- Mr Joseph Muigai has been in the roofing business for decades and prides himself on being the first person to introduce the stone-coated metal roofing tile in Kenya, which is now widely used by many homeowners. The founder of Ngao Roofing Systems Limited opens up on experiences and lessons learned along the way.
How did you come up with the concept for stone-coated metal roofing tiles?
While attending a building expo in South Africa in 1993, I came across the stone- coated metal roofing tiles and carried a tile sample back home. Having gained experience in the roofing sector, I quit my shipping job and opted to come up with a new product. I travelled with the sample to China to source materials and find a company to manufacture the product.
What are some of the challenges you faced setting up the business?
It was very difficult to set up the business as the Kenya Bureau of Standards (KEBS) and Kenya Revenue Authority (KRA) did not have standards for the product. But we engaged with KEBS and I brought the South African standardization for comparison. I also negotiated with KRA to set up the import tax aspect, as they did not have one for stone-coated metal roofing tiles.
Also, the uptake by the homeowners was slow as it was more expensive than the conventional clay and concrete tiles.
As you've mentioned stone-coated metal roofing tiles are more expensive than clay tiles. What’s your selling point?

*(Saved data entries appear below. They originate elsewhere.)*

Simulation summary

compound  symmetry  theory  HSE06 Young's modulus [GPa]  G_HSE06 [GPa]  bulk modulus calculated with the HSE06 hybrid functional [GPa]  specific acoustic impedance [MRayl]
LiNi3AlO5  Cm  DFT-HSE06  286  115  188  43.62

{"compound": "Ag4InSb4Sn3", "space_group": "Pm, monoclinic", "method": "optB88-vdW", "remark": "doubtful: it includes the strain energy of another functional's geometry", "mixing enthalpy with respect to Ima2 AgInSb and Ima2 AgSnSb [meV per atom]": 0.295}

DFT results

When GdPd2Ga [Pnma] is calculated with r²SCAN, the formation enthalpy is -0.89 eV atom⁻¹. We ran r²SCAN+rVV10 on HgK6S4 [#186] and found that its ρ_calc is 2.87 g/cm3, its energy relative to the most stable decomposition products is -29 meV/atom and its E_coh per atom is 2.87 eV atom⁻¹.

{"formula": "α-Mg2GeO4", "case": "Ge antisite on the Mg site, site 4c at 0.22 0.25 0.49", "xc": "HSE06 hybrid DFT", "remark": "further charges may be stable", "charge-state transition level (2+/0) referenced to the VBM [eV]": 3.65, "charge-state transition level (2+/0) under the CBM [eV]": 1.83}
{"formula": "C8H8CoN4O2S2", "sg": "P21/c", "xc": "r2SCAN+rVV10", "exfoliation energy per unit area [meV/Å²]": 13.8, "energy of exfoliation [meV/atom]": 21, "ionization potential of the 2D sheet [eV]": 4.93, "single-layer electron affinity [eV]": 3.58, "out-of-plane distance between a layer's outermost nuclei [Å]": 6.44}
{"formula": "NiPt2O6", "sg": "P-31m", "case": "(10-10)-oriented surface, half a plane of NiO2 termination above PtO2", "xc": "r2SCAN meta-GGA", "Δz of surface O (positive away from the slab center) [Å]": -0.13, "Δz of surface Ni (positive away from the slab center) [Å]": -0.45}
{"formula": "delafossite CuScO2", "sg": "R-3m", "case": "Mg substitutional on Cu", "xc": "r2SCAN with HSE06 band edges", "ZPL for capture of a valence-band hole (initial charge state 0) [eV]": 2.58, "Franck–Condon shift for hole capture at charge 0 [eV]": 0.41, "avg. phonon energy (h⁺ capture at q = 0) [meV]": 64, "HR factor S, lower limit (h⁺ capture, charge state 0)": 6.5, "classical activation energy for non-radiative capture of a hole by the defect with charge 0 [eV]": 2.84, "peak emission energy E_em for hole capture at charge 0 (if radiative) [eV]": 2.16}
{"formula": "β-Ga2O3", "sg": "C2/m", "case": "Fe on Ga's site next to Zn on Ga's site", "xc": "HSE06 hybrid DFT", "remark": "another spin is within 0.1 eV", "net magnetic moment of the defect with charge +2 [μ_B]": 6, "net magnetic moment of the defect with charge +1 [μ_B]": 3}
{"formula": "Mn4B2S6O25", "sg": "P-3", "case": "(10-11)-oriented surface, O (out of MnO3) termination above half a plane of O, S, MnO2 (out of MnO3) and O", "xc": "r2SCAN+U", "surface energy [J/m^2]": 0.42}
{"formula": "Sr2SnO4", "sg": "Cmce", "case": "self-trapped electron polaron", "xc": "r2SCAN meta-GGA", "remark": "no self-trapped carrier was found", "polaron binding energy [eV]": 0.00}
{"formula": "GeSi7", "sg": "P-43m", "case": "Ga on Ge's site, in the growth that favours it most", "xc": "r2SCAN with HSE06 band edges", "ΔH_f (E_F = E_VBM + E_g/2) [eV]": 0.51}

crystal  space group  case  method  minimum optical phonon frequency ω_min at the Γ point (imaginary modes negative) [1/cm]
orthorhombic strontium lead sulfide SrPb3S4  No. 65  -  PET-OMat-S (machine-learned potential)  29.10
rhombohedral HfGeS2  No. 166  -  DFT (PBEsol)  41.55
tetragonal cadmium mercury zinc telluride CdHg2ZnTe4  No. 115  +2% biaxial strain in the (110) plane, other dimensions held  GAM  21.88
trigonal cesium potassium chloride CsK2Cl3  No. 164  -  DFT (PBEsol)  53.83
First-principles data

We ran r2SCAN+rVV10 on MnAl₂Te₄ in Fd3̄m, no. 227 and found that its volume per atom is 28 A^3/atom.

Simulation summary

1. Co3Ti2Y in P4/mmm, #123, hafnium replacing titanium, substitution level 1/8: r2SCAN density of states within about 0.4 eV of the Fermi level 0.440 states/eV per atom, spin polarisation near the Fermi level 47.41 %, net spin moment of the cell 8.868 μB, largest spin moment on one atom 1.354 μB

Computed values

Calculations on triclinic ordered MgSn0.25Ge0.25Si0.5O3 in P1, #1 (ε_biax = +2% in the (100) plane) with DFT-PBEsol yield a volume of 12.2 Å3/atom.
With DFT-PBEsol, we obtain for ZrSn3S8 in R-3m (+3.6% uniaxial strain along [0001]) a volume of 23.7 Å3/atom.
With PET-OMAD-S (machine-learned potential), we obtain for monoclinic YGa2AlN4 in Pm, #6 a volume of 12.6 Å3/atom.
Calculations on trigonal HfSeTe in P3m1, #156 with DFT (LDA) yield a volume of 25.7 Å3/atom.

First-principles data

crystal, space group, system, method, remark, result, experiment
α-Bi, -, at 1.5 GPa, PBE, -, change in volume -4.499 %, -
BaFeV2O7, "Pmn21, orthorhombic", -, PBE+U, -, net moment 0.55 μB/atom, -
SrPbTi2O6, "Fm-3m, cubic", -, PW91, doubtful, hole mass (harmonic mean over directions) 1.401 m_e, -
PtCo3GeSi3, "R3, rhombohedral", at 7.5 GPa, MACE-MPA-0 (machine-learned potential), -, volume 11.7 Å³/atom, -
Sn2ZrHfO6, "P4/mmm, tetragonal", -, PBE, doubtful, hole mass (harmonic mean over directions) 0.415 m_e, -
MnOsPtGa, "F-43m, cubic", -, r2SCAN, not the ground state, density of states within about 0.2 eV of the Fermi level 0.499 states/eV per atom; mean Fermi velocity 3.418 10⁵ m/s; spin polarisation near the Fermi level 87.95 %; largest spin moment on one atom 3.613 μB, -
ordered Ge0.25Si0.75O2, "P2/m, monoclinic", -3.6% uniaxial strain along [100], PBE, -, lattice constant a 4.147 Å; lattice constant b 2.772 Å; lattice constant c 8.758 Å; density 4.699 g/cm³; mean distance to the nearest neighbour 1.808 Å; shortest distance from Ge to its first shell of neighbours 1.862 Å, -
wurtzite InSb, "P63mc, hexagonal", -, mBJ, -, computed band gap 0.62 eV, "InSb (zincblende, F-43m): band gap = 0.17 eV (300 K)"
α-GeTe, -, "-2.4% biaxial strain in the (10-10) plane, other dimensions held", PBE, -, lowest optical phonon at the zone centre (negative if imaginary) 100.8 cm⁻¹, -
Cu3Al, "Pmmm, orthorhombic", -, SevenNet-0 (machine-learned potential), -, energy of formation -0.16 eV/atom, Cu3Al (phase not stated): formation enthalpy = -16.8 kcal/mol (298 K)
Ba3ZrTi2O9, "Amm2, orthorhombic", "-3% uniaxial strain along [100], other dimensions held", PBE, -, "uniaxial stress, positive in tension -8.647 GPa", -
ordered Hf0.5Zr0.5N, "P-6m2, hexagonal", -1.6% uniaxial strain along [1-100], PET-OMat-S (machine-learned potential), -, volume 11.8 Å³/atom, -
HfSnS4, "Cmmm, orthorhombic", +0.75% biaxial strain in the (001) plane, PBEsol, -, lattice constant a 8.515 Å; lattice constant b 8.654 Å; lattice constant c 3.696 Å; density 5.188 g/cm³; mean distance to the nearest neighbour 2.498 Å; shortest distance from S to its first shell of neighbours 2.489 Å, -
rutile TaO2, "P42/mnm, tetragonal", -, LAK, -, density of states within about 0.2 eV of the Fermi level 0.345 states/eV per atom, -
Y4Fe16B3C, "P-6m2, hexagonal", -, PBE, -, volume 12.9 Å³/atom, -
Co2Cr3NiO8, "R-3m, rhombohedral", -, r2SCAN, -, largest spin moment on one atom 2.800 μB, -
ordered W0.5Mo0.5Al5, "P312, trigonal", +1% biaxial strain in the (0001) plane, PBE, -, volume 15.7 Å³/atom, -
Na5PF2, "P4/mmm, tetragonal", -, PBE+D4, -, computed band gap 0.00 eV, -
1T-PtSe2, "P-3m1, trigonal", -, LDA, -, lowest optical phonon at the zone centre (negative if imaginary) 163.4 cm⁻¹, -
Ag2CuSn, "Pm, monoclinic", -, PBE, -, shortest distance from Ag to its first shell of neighbours 2.831 Å; longest distance from Ag to its first shell of neighbours 3.180 Å, -
Hf3Si3N8, P-6, -, PET-MAD-S 1.6+D3(BJ) (machine-learned potential), without LO-TO splitting, top optical phonon 992 cm-1, -
ordered Hf0.25Ti0.75Se2, "Cm, monoclinic", -, PBEsol, -, density 5.828 g/cm³; mean distance to the nearest neighbour 2.467 Å; lattice constant a 11.59 Å; lattice constant b 5.092 Å; lattice constant c 10.23 Å; β of the conventional cell 115.8 °, -
FeO, "I-4m2, tetragonal", at 1.5 GPa, MS2, -, net moment 0.00 μB/atom, -
LuAuPF, "R3m, rhombohedral", -, PBE, -, energy of formation -1.60 eV/atom, -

Simulation summary

According to PBEsol, Nb4W5 (P-3m1) (remark: doubtful) has a mean density of states in a window of roughly ±0.2 eV centred on E_F of 0.517 states/eV per atom.
At the optPBE-vdW level, ZrTi (P-3m1) (4 + 4 superlattice) shows a mean density of states in a window of roughly ±0.4 eV centred on E_F of 1.410 states/eV per atom.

Simulation summary

Sc₂AlN₃ (space group No. 164), +2.4% uniaxial deformation along [0001], cell otherwise fixed by DFT-PBE -> mean nearest-neighbor separation 2.191 angstrom, shortest Al nearest-neighbour distance 2.136 angstrom, maximum first-shell Al–neighbour separation r_max 2.136 angstrom
potassium tetrafluoropalladate(II) (space group No. 139), (001) biaxial strain, ε_∥ = -3%, ε_⊥ = 0 by DFT-PBE -> mean nearest-neighbor separation 2.247 angstrom, shortest K nearest-neighbour distance 2.538 angstrom, maximum first-shell K–neighbour separation r_max 3.022 angstrom
La2BiAlO6 (space group P-6m2), on the lattice of La2YAlO6 by DFT-r2SCAN -> mean nearest-neighbor separation 2.121 angstrom, average distance from the Bi site to its 5 nearest neighbors 2.242 angstrom
NbMoS4, sheet by DFT-PBE -> mean nearest-neighbor separation 2.438 angstrom, separation of the outermost nuclei along the surface normal 3.155 angstrom, a 3.264 angstrom, cell parameter along the b axis 11.33 angstrom, average distance from the Nb site to its 6 nearest neighbors 2.469 angstrom
Si₂GeSn (space group No. 8), +1% uniaxial deformation along [100], cell otherwise fixed by DFT-PBEsol -> mean nearest-neighbor separation 2.440 angstrom, shortest Si nearest-neighbour distance 2.339 angstrom, maximum first-shell Si–neighbour separation r_max 2.606 angstrom
LaNiBN (space group No. 129), (100) biaxial strain, ε_∥ = +3%, ε_⊥ = 0 by DFT-PBE -> mean nearest-neighbor separation 1.930 angstrom, shortest La nearest-neighbour distance 2.628 angstrom, maximum first-shell La–neighbour separation r_max 3.157 angstrom
cadmium(II) oxide (space group No. 129), lattice parameters set to SnO values by rev-vdW-DF2 -> mean nearest-neighbor separation 2.185 angstrom, average distance from the Cd site to its 4 nearest neighbors 2.185 angstrom
Sc₂InAlN₄ (space group No. 12), +1.5% [100]/[010] shear strain by DFT-PBE -> mean nearest-neighbor separation 2.168 angstrom, shortest Sc nearest-neighbour distance 2.176 angstrom, maximum first-shell Sc–neighbour separation r_max 2.333 angstrom
Co₄AgCu₃ (space group No. 139), +2.4% uniaxial deformation along [001], cell otherwise fixed by DFT-PBE -> mean nearest-neighbor separation 2.512 angstrom, shortest Cu nearest-neighbour distance 2.512 angstrom, maximum first-shell Cu–neighbour separation r_max 2.730 angstrom
CeRhIn₅ (space group No. 123), (001) biaxial strain, ε_∥ = -3.6%, ε_⊥ = 0 by DFT-PBE -> mean nearest-neighbor separation 2.863 angstrom, shortest In nearest-neighbour distance 2.723 angstrom, maximum first-shell In–neighbour separation r_max 3.222 angstrom
In₂HN (space group No. 160), lattice parameters set to Li₂HN values by DFT-r2SCAN -> mean nearest-neighbor separation 1.453 angstrom, d_avg (In site to first-shell neighbours) 2.180 angstrom
HfSn₃O₈ (space group No. 12), lattice parameters set to HfTi₃O₈ values by DFT-PBE -> mean nearest-neighbor separation 2.017 angstrom, average distance from the Sn site to its 6 nearest neighbors 2.020 angstrom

They are more expensive when you compare from tile to tile but when you look at the overall cost of construction, they are about 15% cheaper. Stone-coated metal roofing tiles are very light hence, environmentally friendly as you save 40% on the timber used for constructing the roof. This is important as Kenya is supposed to have 10% forest cover but we have much less. The labour cost is also cheaper compared to clay and concrete tiles as one worker can handle more of our products in one go.
They are also burglar proof and fire-resistant and come in a wider variety of colour profiles. The stones we use are homogenous hence, their characteristics can’t be affected by changing weather conditions.
Do you see yourself doing production in Kenya?
We don't mind producing but it doesn't make any economic sense, not unless you're going to the Export Processing Zone (EPZ) but even then, you have to pay tax. Secondly, one machine can produce almost 75,000 tiles a day and the Kenyan market cannot accommodate that quantity. At the same time, producing in China gives us access to a wider market across Africa.
What are some of the considerations one should make before settling on a specific roofing product?
You need to know the thickness of the metal incorporated in the product which ultimately determines quality, eco-friendliness, guarantee offered by the manufacturer and availability. You also need to select a material that is easy to install and guarantees against leakage.
What are some of the business mistakes that you've learned from over the years?
One of the costliest business mistakes I have made is trusting employees. I lost a lot of money to unscrupulous employees and I have come to conclude that most Kenyans lack integrity. Also, most Kenyans are not innovative and like copying; Instead of integrating ideas, many are out to disintegrate them.
What is the future of the industry?
I foresee that there will be many innovations to rival our products. In our case, we are looking to sell our products through e-commerce platforms.
We have the brains in this country but until we have integrity, we will not achieve our goals. We need to change the mentality of wanting to become billionaires in a day.